Jeremy: So much of your dialogue is the recitation of legalese, but it's oddly poetic legalese. It flows.
Goldblum: That's Wes.
Jeremy: But having these long stretches of dialogue like that, something that could be so officious, how do you make that sound so pleasurable?
Goldblum: I knew what he was getting at. I knew it could be pleasurable in his little construction of it, so I dug that. I like acting and I like figuring out how to solve the puzzle, and... what was I going to say? Something involving this gesture here. (Looks to his outstretched left hand.) Oh! Then I go, "I better call a lawyer in the meantime and find out what this is about, and what some of these [words] mean." I did some of that, like "How do you pronounce that?" You know, all the actorly work that you do. I enjoy it! I love puzzle solving.
Jeremy: How are you on takes? Do you have a preferred method?
Goldblum: I like to be used by a creative person how, one way or another, they want to collaborate. I never worked with Sidney Lumet, but supposedly he did it like a play. He rehearsed it like a play, got them in a rehearsal room with tape, because he knew the dimensions of the set or the location. Then you'd get to the set, and from what I've heard he would do one take. It was like opening night. I'll bet I would've liked that. I just did a play at Lincoln Center, and I love that feeling of "All we've got is this one." There's something great about that. But I also like the way Wes did this. I've worked with people where you go, "That was good." And they go, "Well, nothing really worked yet. Let's see." Or where they go, "We're finding it." That can be okay, too. Or improvisation, where it's like, "Surprise her with that." But this is good, too: where everything is quite worked out and really what's left is for you and he, in the precious time that is allowed, to do it. It's a particular pleasure. He gets a pleasure out of being in this focused state of bliss as he's doing the scene. He says, "Let's just do one more for pleasure," and it winds up that you've done twenty takes. But it's just taking forty-five minutes or an hour, and that's precious little time that you're with him doing some collaborative sculpting. It's wildly pleasurable.

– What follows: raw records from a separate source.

DFT results

| formula | space group | system | method | remark | result |
|---|---|---|---|---|---|
| orthorhombic sodium zinc bromide Na₂ZnBr₄ | Pnma, orthorhombic | -1.6% (001) biaxial strain | PET-OMat-S (machine-learned potential) | - | energy relative to the unstrained cell 1.088 meV/atom; mean in-plane stress, positive in tension -0.356 GPa |
| rhombohedral EuSrAsI | R3m, rhombohedral | under +6.75% shear between [11̄00] and [0001] | PET-OMat-S (machine-learned potential) | - | energy relative to the unstrained cell 9.250 meV/atom; shear stress 1.298 GPa |
| monoclinic YScSi₂O₇ | C2, monoclinic | +1.5% (001) biaxial strain | PET-OMat-S (machine-learned potential) | - | energy relative to the unstrained cell 3.577 meV/atom; mean in-plane stress, positive in tension 3.067 GPa |
| alpha-lithium iodate | - | uniaxially strained by +1% along [0001] | PET-OMat-S+D3(BJ) (machine-learned potential) | - | energy relative to the unstrained cell 0.203 meV/atom; uniaxial stress, positive in tension 0.510 GPa |
| Pt3Al7 | Im-3m | -1% biaxial strain in the (110) plane | MEAM (force field) | doubtful: the cells may differ in a second way, such as a distortion that only some of them made, so their differences needn't come from the stated change | energy relative to the unstrained cell -94.06 meV/atom; mean in-plane stress, positive in tension 2.231 GPa |
| orthorhombic ordered SnS₀.₅Se₀.₅ | Amm2, orthorhombic | -1.5% (001) biaxial strain | rev-vdW-DF2 | - | energy relative to the unstrained cell 4.820 meV/atom; mean in-plane stress, positive in tension -2.012 GPa |
| GeSi4C5 | I-4m2 | +2.4% biaxial strain in the (001) plane | PET-OMat-S (machine-learned potential) | - | energy relative to the unstrained cell 14.52 meV/atom; mean in-plane stress, positive in tension 8.797 GPa |
| trigonal titanium(IV) oxide | P3₂21, trigonal | -0.75% (0001) biaxial strain | PBEsol | - | energy relative to the unstrained cell 0.562 meV/atom; mean in-plane stress, positive in tension -0.505 GPa |
| SrPbZrTiO6 | P4mm | +3% uniaxial strain along [001] | PBEsol | - | energy relative to the unstrained cell 2.783 meV/atom; uniaxial stress, positive in tension 2.151 GPa |
| HfPt₂SSe₅ | - | sheet, uniaxial strain ε_xx = +2%, x ∥ shortest lattice vector | PBE | - | energy relative to the unstrained cell 3.246 meV/atom; uniaxial stress, positive in tension 1.419 N/m |
| monoclinic Ti₃CN₂ | P2₁/m, monoclinic | -3% biaxial strain parallel to (001), zero out-of-plane strain | GFN1-xTB (tight binding) | - | energy relative to the unstrained cell 31.09 meV/atom; mean in-plane stress, positive in tension -19.67 GPa |
| trigonal ordered In₀.₅Al₀.₅N | P3m1, trigonal | uniaxially strained by +1.5% along [0001] | MACE-MPA-0 (machine-learned potential) | - | energy relative to the unstrained cell 2.759 meV/atom; uniaxial stress, positive in tension 4.485 GPa |
| monoclinic ordered GaP₀.₃₇₅As₀.₆₂₅ | P2, monoclinic | uniaxially strained by -2.25% along [100] | CHGNet 0.3.0 (machine-learned potential) | - | energy relative to the unstrained cell 1.121 meV/atom; uniaxial stress, positive in tension -0.715 GPa |
| tetragonal Ti-W-Zn compound TiWZn₆ | P4/mmm, tetragonal | +3% biaxial strain parallel to (001), zero out-of-plane strain | LDA | doubtful | energy relative to the unstrained cell 23.37 meV/atom |
| trigonal carborundum | P3m1, trigonal | under +1.12% shear between [0001] and [11̄00] | LDA | - | energy relative to the unstrained cell 0.649 meV/atom; shear stress 1.835 GPa |
| cubic red copper oxide | Pn3̄m, cubic | +1.2% (110) biaxial strain | MACE-MPA-0 (machine-learned potential) | - | energy relative to the unstrained cell 0.519 meV/atom; mean in-plane stress, positive in tension 0.521 GPa |
| LaBiO3 | R3c | +1% uniaxial strain along [0001] | SevenNet-l3i5+D3(BJ) (machine-learned potential) | - | energy relative to the unstrained cell 0.230 meV/atom; uniaxial stress, positive in tension 0.434 GPa |
| hexagonal Mg-Ti compound Mg₇Ti | P6̄m2, hexagonal | +1.5% biaxial strain parallel to (0001), zero out-of-plane strain | SevenNet-l3i5 (machine-learned potential) | - | energy relative to the unstrained cell 3.056 meV/atom; mean in-plane stress, positive in tension 1.432 GPa |
| orthorhombic nickel digermanide | Cmce, orthorhombic | +2% biaxial strain parallel to (001), zero out-of-plane strain | SevenNet-0 (machine-learned potential) | - | energy relative to the unstrained cell 8.386 meV/atom; mean in-plane stress, positive in tension 4.174 GPa |
| monoclinic ordered Hf₀.₅Ti₀.₅NbC₂ | C2/m, monoclinic | -1% (100) biaxial strain | MACE-MPA-0 (machine-learned potential) | - | energy relative to the unstrained cell 4.033 meV/atom; mean in-plane stress, positive in tension -5.751 GPa |
| triclinic MgH₂MoO₅ | P1̄, triclinic | uniaxially strained by -1% along [001] | PBE | - | energy relative to the unstrained cell 0.457 meV/atom; uniaxial stress, positive in tension -0.909 GPa |
| HfTiO4 | Pmmm | +6.75% shear strain between [100] and [010] | PET-MAD-S 1.6 (machine-learned potential) | - | energy relative to the unstrained cell 18.72 meV/atom; shear stress 7.722 GPa |
| Pb2ZrTiO6 | Pmm2 | +1.5% biaxial strain in the (010) plane | MACE-MPA-0 (machine-learned potential) | doubtful: it relaxed to a cell whose proportions differ from the given one's by over 8% | energy relative to the unstrained cell 2.292 meV/atom; mean in-plane stress, positive in tension 1.600 GPa |
| monoclinic In₃PAsSb | Cm, monoclinic | +2.25% (001) biaxial strain | PBE+D3(BJ) | - | energy relative to the unstrained cell 7.390 meV/atom; mean in-plane stress, positive in tension 1.766 GPa |
| tetragonal K2SnCl6 | P4/mnc | +3% uniaxial strain along [001], other dimensions held | PBE | - | energy relative to the unstrained cell 0.922 meV/atom; uniaxial stress, positive in tension 0.470 GPa |
| AgCuAl2 | P2/m | +1.2% biaxial strain in the (001) plane | PET-OMAD-S (machine-learned potential) | - | energy relative to the unstrained cell 2.141 meV/atom; mean in-plane stress, positive in tension 1.893 GPa |
| orthorhombic ordered W₀.₅Mo₀.₅O₃ | Amm2, orthorhombic | under +1.2% shear between [100] and [010] | PBE | - | energy relative to the unstrained cell 0.403 meV/atom; shear stress 0.698 GPa |
| tetragonal strontium aluminum tantalate | P4/mmm, tetragonal | +1.5% biaxial strain parallel to (001), zero out-of-plane strain | SevenNet-l3i5 (machine-learned potential) | - | energy relative to the unstrained cell 7.202 meV/atom; mean in-plane stress, positive in tension 5.989 GPa |
| rhombohedral ordered Mg₀.₅Cd₀.₅Sn₀.₅Ge₀.₅O₃ | R3, rhombohedral | +1.5% (0001) biaxial strain | PET-OMat-S (machine-learned potential) | - | energy relative to the unstrained cell 5.234 meV/atom; mean in-plane stress, positive in tension 4.840 GPa |
| orthorhombic lanthanum dititanate | Cmc2₁, orthorhombic | -0.5% (010) biaxial strain | PBEsol | - | energy relative to the unstrained cell 0.747 meV/atom; mean in-plane stress, positive in tension -1.850 GPa |
| GeS2 | - | sheet, +1.5% uniaxial strain in its plane, at right angles to a shortest lattice vector | r²SCAN | - | energy relative to the unstrained cell 2.318 meV/atom; uniaxial stress, positive in tension 1.260 N/m |
| rhombohedral lithium silver fluoride Li₄AgF₅ | R3̄m, rhombohedral | +1% (0001) biaxial strain | PBE | - | energy relative to the unstrained cell 0.733 meV/atom; mean in-plane stress, positive in tension 1.421 GPa |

Jeremy: I could pick so many scenes out of your filmography and ask you to discuss them, but I want to single out one that I haven't seen you really comment on. You have a really great, totally off-kilter scene with David Bowie in INTO THE NIGHT. He's throwing such bizarre energy at you. "You're very good." What was it like getting that scene down?
Goldblum: I love David Bowie. That was a thrill. And John Landis is a different kind of interesting and exuberant. As a filmmaker, that was a good time to be involved with him. I loved it. I loved Michelle Pfeiffer, too. But David Bowie... come on. He's a real artist, and someone real interesting to do something with.
Beaks: Was he playful?
Goldblum: He knew what he was doing. He was playful and cool and available and professional. He was also scary and interesting.
THE GRAND BUDAPEST HOTEL is currently in limited release, and expands this Friday, March 14th. Jeff Goldblum is also very proud of his work in Roger Michell's LE WEEK-END, so do a Goldblum double feature if it's available to you this weekend. And if you're in the L.A. area, you can always drop by Rockwell to see Goldblum play a little jazz piano with the Mildred Snitzer Orchestra.